__ACTIVITY__: For this exercise, reproduce the entries below exactly, but only from the line containing "First-principles data" through the line containing "highest transition state", both included.

Start of AVAILABLE DATA

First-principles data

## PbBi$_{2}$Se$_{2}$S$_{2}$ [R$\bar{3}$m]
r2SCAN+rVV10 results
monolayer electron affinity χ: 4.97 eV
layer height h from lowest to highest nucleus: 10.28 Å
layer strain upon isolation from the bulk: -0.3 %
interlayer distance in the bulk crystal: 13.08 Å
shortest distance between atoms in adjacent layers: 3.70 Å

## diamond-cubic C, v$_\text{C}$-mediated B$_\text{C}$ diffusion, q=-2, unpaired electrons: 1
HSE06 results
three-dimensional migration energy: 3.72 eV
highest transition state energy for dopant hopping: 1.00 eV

End of AVAILABLE DATA
Start of AVAILABLE DATA

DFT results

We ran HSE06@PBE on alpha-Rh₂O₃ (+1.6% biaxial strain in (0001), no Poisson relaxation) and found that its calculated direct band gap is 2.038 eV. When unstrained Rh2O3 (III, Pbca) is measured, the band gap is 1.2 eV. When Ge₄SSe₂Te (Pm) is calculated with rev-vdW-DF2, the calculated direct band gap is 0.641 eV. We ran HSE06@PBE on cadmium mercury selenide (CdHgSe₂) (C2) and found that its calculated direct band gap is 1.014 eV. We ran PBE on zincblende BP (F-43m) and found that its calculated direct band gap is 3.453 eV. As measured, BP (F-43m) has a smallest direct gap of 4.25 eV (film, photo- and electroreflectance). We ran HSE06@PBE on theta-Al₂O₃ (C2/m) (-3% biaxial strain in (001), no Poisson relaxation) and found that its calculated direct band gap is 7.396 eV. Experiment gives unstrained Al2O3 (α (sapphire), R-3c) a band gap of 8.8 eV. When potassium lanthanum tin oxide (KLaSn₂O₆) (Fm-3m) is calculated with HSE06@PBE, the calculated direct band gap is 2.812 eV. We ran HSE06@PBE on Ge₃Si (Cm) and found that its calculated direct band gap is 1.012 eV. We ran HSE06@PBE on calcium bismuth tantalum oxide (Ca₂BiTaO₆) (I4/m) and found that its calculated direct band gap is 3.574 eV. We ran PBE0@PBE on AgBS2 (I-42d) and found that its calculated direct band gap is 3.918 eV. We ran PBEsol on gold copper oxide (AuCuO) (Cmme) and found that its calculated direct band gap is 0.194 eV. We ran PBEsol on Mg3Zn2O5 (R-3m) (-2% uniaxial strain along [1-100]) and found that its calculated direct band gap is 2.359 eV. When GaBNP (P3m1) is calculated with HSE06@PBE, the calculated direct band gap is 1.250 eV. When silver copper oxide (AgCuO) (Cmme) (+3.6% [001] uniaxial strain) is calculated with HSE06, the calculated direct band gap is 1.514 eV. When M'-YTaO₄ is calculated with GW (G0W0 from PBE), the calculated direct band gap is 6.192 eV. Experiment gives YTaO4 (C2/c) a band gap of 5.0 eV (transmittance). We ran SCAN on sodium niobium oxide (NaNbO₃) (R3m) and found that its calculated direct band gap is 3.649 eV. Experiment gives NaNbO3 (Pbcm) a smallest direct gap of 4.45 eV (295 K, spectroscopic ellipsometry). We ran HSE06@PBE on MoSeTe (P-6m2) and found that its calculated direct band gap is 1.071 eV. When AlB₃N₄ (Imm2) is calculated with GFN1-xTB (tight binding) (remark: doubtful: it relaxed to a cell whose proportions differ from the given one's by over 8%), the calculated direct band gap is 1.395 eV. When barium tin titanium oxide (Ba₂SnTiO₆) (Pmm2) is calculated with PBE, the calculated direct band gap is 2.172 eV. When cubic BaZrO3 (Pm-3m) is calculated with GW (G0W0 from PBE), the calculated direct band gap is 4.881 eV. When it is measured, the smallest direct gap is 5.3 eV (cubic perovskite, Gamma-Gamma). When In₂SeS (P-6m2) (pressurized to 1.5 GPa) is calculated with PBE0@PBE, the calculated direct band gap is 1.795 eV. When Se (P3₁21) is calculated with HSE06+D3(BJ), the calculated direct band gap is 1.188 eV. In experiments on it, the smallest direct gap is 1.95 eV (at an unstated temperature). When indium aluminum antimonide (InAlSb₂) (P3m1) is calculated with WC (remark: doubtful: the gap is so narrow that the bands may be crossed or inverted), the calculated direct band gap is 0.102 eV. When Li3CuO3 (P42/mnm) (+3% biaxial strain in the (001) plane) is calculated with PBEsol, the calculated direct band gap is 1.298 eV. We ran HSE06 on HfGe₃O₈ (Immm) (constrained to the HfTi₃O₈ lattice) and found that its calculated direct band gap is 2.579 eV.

End of AVAILABLE DATA

__EXPECTED ANSWER__:
First-principles data

## PbBi$_{2}$Se$_{2}$S$_{2}$ [R$\bar{3}$m]
r2SCAN+rVV10 results
monolayer electron affinity χ: 4.97 eV
layer height h from lowest to highest nucleus: 10.28 Å
layer strain upon isolation from the bulk: -0.3 %
interlayer distance in the bulk crystal: 13.08 Å
shortest distance between atoms in adjacent layers: 3.70 Å

## diamond-cubic C, v$_\text{C}$-mediated B$_\text{C}$ diffusion, q=-2, unpaired electrons: 1
HSE06 results
three-dimensional migration energy: 3.72 eV
highest transition state energy for dopant hopping: 1.00 eV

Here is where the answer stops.